## EXERCISE
Return exactly the lines that run from the one containing "[optPBE-vdW] VTe2 (space" to the end of the entries, with both ends included.

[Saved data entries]
· · ·

Simulation summary

[DFT-PBEsol] VMnFeAl (space group F-43m, cubic): E_form = -0.37 eV per atom
[DFT-HSE06] Y3Pt2Au3 (space group P-62m): average DOS within approximately ±0.2 eV of the Fermi level = 0.497 states/eV per atom
[QSGW] ordered RuSi0.5Ge0.5 (space group P21, monoclinic), cell parameters taken from Fe2SiGe (remark: doubtful): calculated bandgap energy = 0.48 eV [experiment: unstrained RuSi0.5Ge0.5 (alloy, P213): band gap 0.2 eV (electrical transport)]
[DFT-r2SCAN] La4CoBi2 (space group P21/m, monoclinic): smallest separation between any bismuth atom and another atom = 2.757 Å
[rev-vdW-DF2] ZrTa2Se4Te2 (space group P3m1): E_form = -0.79 eV per atom
[CHGNet 0.3.0 (machine-learned potential)] Zr5Te4 (space group I4/m, tetragonal), uniaxial strain ∥ [100]: +2%: volume per atom = 25.9 A^3/atom [experiment: unstrained Zr5Te4 (I4/m): volume 24.74 Å³/atom (293 K, diffraction)]
[DFT (LDA)] UFe2Si2 (space group I4/mmm, tetragonal): volume per atom = 13.6 A^3/atom
[DFT-PBEsol] ZnCdSi2As4 (space group I-4): E_form = -0.12 eV per atom
[DFT-HSE06] Ca2InBi5 (space group I4/mmm, tetragonal): compression modulus = 46 GPa
[DFT-r2SCAN] CrFe2Ni9 (space group P4/mmm): volume per atom = 10.9 A^3/atom
[DFT-PBEsol] CoPdAs (space group P4/nmm, tetragonal): compression modulus = 189 GPa
[DFT-r2SCAN] Ti8AgPdZn2 (space group I4/mmm, tetragonal), uniaxial strain ∥ [001]: -0.5%: lattice parameter along the a axis = 4.241 Å, lattice constant c = 21.71 Å, crystal density = 6.190 g/cm^3, nearest-neighbor distance averaged over all atoms = 2.772 Å, shortest center-to-vertex distance in the Ag coordination polyhedron = 2.825 Å, distance from Ag to its farthest first-shell neighbor = 2.999 Å
[SevenNet-0+D3(BJ) (machine-learned potential)] Pb2AlTaO6 (space group Fm-3m): E_form = -2.31 eV per atom
[optPBE-vdW] VTe2 (space group R3m, rhombohedral): magnetization M = 0.32 μB/atom
[DFT-r2SCAN] PtLi (space group Pmmn, orthorhombic), cell parameters taken from PtPd: calculated bandgap energy = 0.00 eV
[DFT-PBEsol] MnNi2As (space group P4/mmm, tetragonal): calculated bandgap energy = 0.00 eV
[DFT-PBEsol] antiperovskite Sc3InN (space group Pm-3m, cubic), uniaxial strain ∥ [001]: +1%: reflectivity R(λ = 589 nm) = 52.35 %, refractive index n (λ = 589 nm) = 4.193, extinction coefficient at 589 nm = 2.869, refractive index n (λ = 193 nm) = 1.164, extinction coefficient at 193 nm = 1.982
[r²SCAN+D3(BJ)] Nb3TeSe (space group Cmcm, orthorhombic): crystal density = 7.659 g/cm^3, nearest-neighbor distance averaged over all atoms = 2.727 Å, lattice parameter along the a axis = 4.854 Å, b-axis length = 17.80 Å, lattice constant c = 4.869 Å, mean distance between the Nb site and its first-shell neighbors = 2.939 Å
[DFT-r2SCAN] LaCoAl6 (space group P4/mmm, tetragonal), cell parameters taken from LaCoGa6: nearest-neighbor distance averaged over all atoms = 2.550 Å, average distance from the Al site to its 5 nearest neighbors = 2.546 Å
[DFT-r2SCAN] Tl3SeO4F (space group I4/mcm, tetragonal), uniaxial strain ∥ [001]: +1.2%: volume per atom = 18.8 A^3/atom
[DFT-PBEsol] Mo3PtB4 (space group Pmmm, orthorhombic): reflectivity R(λ = 589 nm) = 59.09 %, refractive index n (λ = 589 nm) = 3.094, refractive index n (λ = 193 nm) = 1.989
[DFT-r2SCAN] TiAl8 (space group I4/mmm): calculated bandgap energy = 0.00 eV
[PET-OMat-S (machine-learned potential)] La5BiSe4 (space group I4/m, tetragonal): elastic constant C44 = 12.37 GPa, νH = 0.309, polycrystalline longitudinal elastic wave velocity vl = 3.777 km/s, polycrystalline shear wave velocity = 1.985 km/s, Debye temperature from elastic constants = 212.3 K
[rVV10] CGa4Br6O (space group R3m, rhombohedral), external pressure of 1 GPa: volume per atom = 27.6 A^3/atom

· · ·

## SOLUTION
[optPBE-vdW] VTe2 (space group R3m, rhombohedral): magnetization M = 0.32 μB/atom
[DFT-r2SCAN] PtLi (space group Pmmn, orthorhombic), cell parameters taken from PtPd: calculated bandgap energy = 0.00 eV
[DFT-PBEsol] MnNi2As (space group P4/mmm, tetragonal): calculated bandgap energy = 0.00 eV
[DFT-PBEsol] antiperovskite Sc3InN (space group Pm-3m, cubic), uniaxial strain ∥ [001]: +1%: reflectivity R(λ = 589 nm) = 52.35 %, refractive index n (λ = 589 nm) = 4.193, extinction coefficient at 589 nm = 2.869, refractive index n (λ = 193 nm) = 1.164, extinction coefficient at 193 nm = 1.982
[r²SCAN+D3(BJ)] Nb3TeSe (space group Cmcm, orthorhombic): crystal density = 7.659 g/cm^3, nearest-neighbor distance averaged over all atoms = 2.727 Å, lattice parameter along the a axis = 4.854 Å, b-axis length = 17.80 Å, lattice constant c = 4.869 Å, mean distance between the Nb site and its first-shell neighbors = 2.939 Å
[DFT-r2SCAN] LaCoAl6 (space group P4/mmm, tetragonal), cell parameters taken from LaCoGa6: nearest-neighbor distance averaged over all atoms = 2.550 Å, average distance from the Al site to its 5 nearest neighbors = 2.546 Å
[DFT-r2SCAN] Tl3SeO4F (space group I4/mcm, tetragonal), uniaxial strain ∥ [001]: +1.2%: volume per atom = 18.8 A^3/atom
[DFT-PBEsol] Mo3PtB4 (space group Pmmm, orthorhombic): reflectivity R(λ = 589 nm) = 59.09 %, refractive index n (λ = 589 nm) = 3.094, refractive index n (λ = 193 nm) = 1.989
[DFT-r2SCAN] TiAl8 (space group I4/mmm): calculated bandgap energy = 0.00 eV
[PET-OMat-S (machine-learned potential)] La5BiSe4 (space group I4/m, tetragonal): elastic constant C44 = 12.37 GPa, νH = 0.309, polycrystalline longitudinal elastic wave velocity vl = 3.777 km/s, polycrystalline shear wave velocity = 1.985 km/s, Debye temperature from elastic constants = 212.3 K
[rVV10] CGa4Br6O (space group R3m, rhombohedral), external pressure of 1 GPa: volume per atom = 27.6 A^3/atom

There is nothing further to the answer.